__EXERCISE GOAL__: Scan the listing below for the word "estimate", then copy each line that has it.
---*---
DFT results

TiNiSi-type MnCoSi by r²SCAN → B_0 168 GPa
V3Fe8Ni12B6 [Fm-3m, cubic] by r²SCAN → mass density 7.87 g/cm3, cohesive energy per atom 5.21 eV atom⁻¹, DOS(E_F) 0.664 per eV per atom
CuMoTe2S6 [P1, triclinic] by r2SCAN+rVV10 → E_form -0.31 eV atom⁻¹
AsTeO4Br [P21] by r2SCAN+rVV10 → volume 16.7 Å3/atom
Fe2IrB2 [P4/mbm, tetragonal] by r²SCAN → B_0 233 GPa
ScPd3Ge [P2_1/m, monoclinic] by r²SCAN → mass density 8.94 g/cm3, cohesive energy per atom 4.76 eV atom⁻¹, DOS(E_F) 0.471 per eV per atom
La2TiVO6 [C2/m] by HSE → total magnetic moment per atom 0.00 Bohr magnetons per atom
Sr2MgAlN3 [P-1] by r²SCAN → E_form -1.06 eV atom⁻¹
Task: estimate the PET-MAD-S 1.6 (machine-learned potential) result for tetragonal HfMoO₅ [No. 107].
Answer: V/N 19.0 A^3/atom

Task: estimate the PBE result for rhombohedral ordered PbS₀.₅Se₀.₅ [No. 166].
Answer: V/N 28.4 A^3/atom

Q: What does optB88-vdW give for tetragonal CuSnO₂ [No. 99] (remark: doubtful: it relaxed to a cell whose proportions differ from the given one's by over 8%)?
A: The V/N is 15.4 A^3/atom.

Task: estimate the PBE result for tetragonal LiHg₂Si₂ [No. 127].
Answer: V/N 19.9 A^3/atom

Q: What does EAM (force field) give for tetragonal TiTaAgCu₂ [No. 107]?
A: The V/N is 15.3 A^3/atom.

Q: What does PET-OMAD-S+D3(BJ) (machine-learned potential) give for Cu2O [Pn-3m] (+1.5% biaxial strain in the (001) plane)?
A: The V/N is 12.2 A^3/atom.
Experiment gives unstrained Cu2O (Pn-3m) a volume of 12.97 Å³/atom (diffraction).

Task: estimate the MACE-MPA-0 (machine-learned potential) result for M'-YTaO4 [P2/c].
Answer: V/N 12.7 A^3/atom
When it is measured, the volume is 12.25 Å³/atom (diffraction).

Q: What does PBE give for trigonal CuGaSSe [No. 156] (biaxial ε_∥ = -1%, (112̄0) plane)?
A: The V/N is 21.3 A^3/atom.

Q: What does PBE give for hexagonal TiMoN₂ [No. 187]?
A: The V/N is 9.8 A^3/atom.

Task: estimate the PBEsol result for NaCl-type ZrP (pressure: 2.5 GPa).
Answer: V/N 17.6 A^3/atom
Experimentally, ZrP (Fm-3m) at ambient pressure has a volume of 18.30 Å³/atom (diffraction).

Task: estimate the PBE result for tetragonal BaSrTi₂O₆ [No. 123] (+0.75% uniaxial strain parallel to [001]).
Answer: V/N 12.7 A^3/atom

Task: estimate the r2SCAN result for KBiZr2O6 [Fm-3m] (remark: doubtful).
Answer: V/N 14.1 A^3/atom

{"compound": "gaseous Mo(PMe3)2", "system": "name: bis(trimethylphosphine)molybdenum", "method": "ωB97X-D3(BJ)", "Mo-P distance (center to ligand) [Å]": 2.501, "P-Mo-P angle [degrees]": 180}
---*---
__TASK OUTPUT__:
Task: estimate the PET-MAD-S 1.6 (machine-learned potential) result for tetragonal HfMoO₅ [No. 107].
Task: estimate the PBE result for rhombohedral ordered PbS₀.₅Se₀.₅ [No. 166].
Task: estimate the PBE result for tetragonal LiHg₂Si₂ [No. 127].
Task: estimate the MACE-MPA-0 (machine-learned potential) result for M'-YTaO4 [P2/c].
Task: estimate the PBEsol result for NaCl-type ZrP (pressure: 2.5 GPa).
Task: estimate the PBE result for tetragonal BaSrTi₂O₆ [No. 123] (+0.75% uniaxial strain parallel to [001]).
Task: estimate the r2SCAN result for KBiZr2O6 [Fm-3m] (remark: doubtful).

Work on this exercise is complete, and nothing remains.